And perhaps their greatest mutual nemesis is Jackson Lee, who trounced Johnson when he ran for Congress in 2002's Democratic primary. Johnson believes that Jackson Lee's entire career is based on Republican money. She was funded by the GOP when she unseated Craig Washington in the '90s, Johnson alleges, and has been beholden to them ever since.

Since their meeting shortly after O'Brien moved to the Fourth Ward in 2003, O'Brien has become Johnson's protégé. "I think he's picked up some of what we used to call 'O.J.T.' — on-the-job training, in organizing," Johnson says of O'Brien. "I think he has learned, number one, that if you go to this door and it doesn't open, you go to the next door up. Two is persistence. You have to understand that it took from 1980 to 1996 to get where we are with Allen Parkway Village."

Johnson believes he has taught O'Brien media savvy and the art of embarrassing officials publicly. "You shine a light on what someone's doing so they can't operate in the darkness," Johnson says. "We had to snatch Mickey Leland from his safe haven and make him stand up. We did that in a number of ways, and I think Tim has learned to jerk people's strings that way."

Leland, Johnson points out, had a claim to fame as a champion of the poor. "That makes it easier for poor folks to reach out and snatch 'em back," he says. "But if they've never had that reputation, it's almost impossible."

As, he says, is the case with Jackson Lee. "Sheila Jackson Lee has no claim to fame for helping poor people."
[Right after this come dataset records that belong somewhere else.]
Calculated properties

DFT-PBEsol run on CdBa4Te5 in I4/mmm finished: θ_D^el = 167.5 K
BLYP run on ZnMgLi2Sb2 in P-4m2 finished: θ_D^el = 287.6 K
PET-MAD-S 1.6 (machine-learned potential) run on In6PAs5 in C222 finished: θ_D^el = 233.8 K
DFT (LDA) run on Rh3Ru in Pmmm finished: θ_D^el = 546.7 K; vs measured: Rh0.75Ru0.25 (alloy, Fm-3m): Debye temperature 396.9 K (calorimetric, from 1.4 to 4.2 K data, low-temperature specific heat)
DFT-r2SCAN run on MgMoCu2 in P4/mmm finished: θ_D^el = 398.9 K
DFT-PBEsol run on PbCa4O5 in I4/m finished: θ_D^el = 489.0 K
DFT-PBEsol run on NiPt3Zr4Ge4 in R3m finished: θ_D^el = 332.5 K
PET-OMat-S (machine-learned potential) run on Sc2GeTe in R3m finished: θ_D^el = 297.2 K
DFT-HSE06 run on Al4CuNiIr2 in Cmmm finished: θ_D^el = 424.1 K
DFT-PBEsol run on NbTl2CsSe4 in I-42m finished: θ_D^el = 104.2 K
PET-OMAD-S (machine-learned potential) run on ordered GaAs0.8Sb0.2 in Imm2 finished: θ_D^el = 298.1 K
MACE-MPA-0 (machine-learned potential) run on Al2Co3Fe3V4 in I4/mmm finished: θ_D^el = 440.7 K
DFT-PBEsol run on CuK5O2Te in P4/mmm (remark: doubtful: two programs disagree under PBEsol) finished: θ_D^el = 222.2 K
DFT-r2SCAN run on Zr2Ni2Sn in Cmmm finished: θ_D^el = 355.3 K
MACE-MPA-0 (machine-learned potential) run on Mg4SrO5 in C2/m finished: θ_D^el = 609.2 K
DFT-HSE06 run on AlRh2Ta in P4/mmm finished: θ_D^el = 431.3 K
First-principles data

According to TASK, cubic Laves phase NbCr2 (uniaxially strained by +1.2% along [110]) has a calculated energy gap of 0.00 eV.
At the HSE06 level, cubic Y2ZnIn [Fm-3m, #225] (+1% (110) biaxial strain) shows a calculated energy gap of 0.00 eV.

O'Brien has utterly absorbed Johnson's sour views on the congresswoman, not to mention many of the elder man's views on life. Asked if he considered Johnson a father figure, O'Brien says no, that he's more of a mentor, but then later adds that Johnson's message and his dad's message were much the same: "Stand up and fight, don't just go along to get along."

O'Brien claims he won the congresswoman's undying enmity on November 6, 2006, the day Fourth Ward's Friendship Baptist Church burned down. O'Brien lived directly across the street. This was the second Fourth Ward church fire in as many years and O'Brien says he angrily told Jackson Lee, who was on the scene, face-to-face that she needed to do something about the blazes. "Bethel went down and you didn't do nothin' about it," O'Brien says he told the congresswoman. "My family almost got killed tonight. You never do nothin' for nobody. People are gonna get killed. You need to do something."